I almost always regret it.
But remember a couple things about your comments:
- You are talking to real people. Real human beings sitting at their own computers or phones, with real lives and real feelings you know nothing about.
- You are also a real person. And even IF you were to get a fake account simply for the purpose of posting mean and hurtful things without getting caught, it is still possible to get caught. But most of you don't, you use your personal facebook, twitter, etc. And you know what? People see what you post. The Internet is a big place. Post what you want, when you want, but assume always that it can be seen by everyone and they know who you are.
- Real People Include: Soldiers of another trade, rank or branch then you or your spouse. Soldiers that are of a different gender. Spouses of those soldiers. Officer's wives. Privates wives. Soldiers who had to sit this deployment out. Wives who enjoy attending Mess Dinners. Wives who hate military functions. MOMS WHO PARENT DIFFERENTLY THAN YOU. What you say to them, to everyone, matters.

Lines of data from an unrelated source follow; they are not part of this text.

DFT results

| Compound | Space group | Method | Polycrystalline shear modulus in the Voigt-Reuss-Hill approximation [GPa] | VRH Young's modulus [GPa] |
|---|---|---|---|---|
| orthorhombic VNCl | Cmmm, No. 65 | PET-OMat-S (machine-learned potential) | 66.81 | 168.8 |
| Ga2Al3P3As2 | Cm | GFN1-xTB (tight binding) | 35.04 | 89.36 |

Task: estimate the rev-vdW-DF2 result for MgCa3LiB3N6 (R-3m, no. 166) (remark: doubtful: it includes the strain energy of another functional's geometry).
Answer: enthalpy of mixing ΔH_mix from the Im-3m end members LiCa4B3N6 and LiMg4B3N6 -6.454 meV atom⁻¹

3. There's no such thing as a private Internet.
I feel like I should be in 300 now
Nothing is sacred on the Internet. There's no such thing as 'off limits'. Everyone is playing by different rules than you are.
4. What you say has consequence.
If you are a military member, you should be aware of the rules regarding your conduct in public.
And guess what?
The Internet? It's public.
If you are not a military member, if you are a spouse of one, the rules are less clear.
Obviously, you can say whatever you want.
If you want to use names, dates and places online while tearing a strip down your husband's chain of command, that is up to you. No one can stop you from your Charter rights to freedom of speech. I know you know this, you say it all the time. It usually sounds like:
"The Army/Navy/Airforce can't tell me what to do/say! I am my own person! I am not in the military! I can say whatever the hell I want and no one can stop me!"
And you are right. Aside from illegal threats or security breaches, your words can't/should not get your spouse in trouble.
But if your husband had a civilian job and you took to a public forum to personally disgrace his superiors, to publicly complain about his work environment, his pay or his boss's wife, there may very well be consequences. Going to work to face the boss your spouse publicly bawled out is hard, whether those words came in person or online.
It might be worth it to you, it might not, but let's not pretend our words carry no weight just because they are typed instead of spoken.
And be absolutely positively sure that you are sharing only the complete truth about the situation you are mad about. Because exaggeration or outright lies to make things seem worse? They get disproven fast and soon, you are discredited and the concern you actually had doesn't get noticed.
* If you feel you have no choice but to speak out, then do so. Please don't take what I say generally to mean that you can never speak badly about the CAF. That's not the case. I'm only making the point that our words have real weight and consequence that need to be considered, even online.*
5. Consider those you write about.
No one will 'get in trouble' if you post comments, facebook statuses or tweet about the douche you think your husband, his friends, his boss, his friends wives, your friends, the ladies you work with or your parents are.
But consider how you would feel if you knew they posted the same about you. And if they do, I guess I challenge you to consider who should try and be the bigger person and just stop.
If you wouldn't say it to their face, don't type it on a screen as though, somehow, that makes it less hurtful.
I write, publicly, about my life.
I over share, I use social media, I like interacting with people online and in person.
No one is telling anyone they have to be quiet, stop speaking or keep opinions to themselves.
No matter how many posts I have with kittens or Monster in various costumes for my own amusement, it's not about shutting anyone up as much as I'm sure some people wish I would.
When pondering this post, I had the opportunity to consult a civilian police officer as well as two soldiers, all who had been involved in prosecuting disciplinary action over online posts.
They all said the same thing when I asked what the rules are.
The rules for the Internet are the same as the rules in real life.
If you typed it, you said it.
And those typed words carry just as much weight and consequence as spoken ones, only they come with a catch.
They can be retrieved, saved and shared later.
Words have value, friends. Let's use them wisely.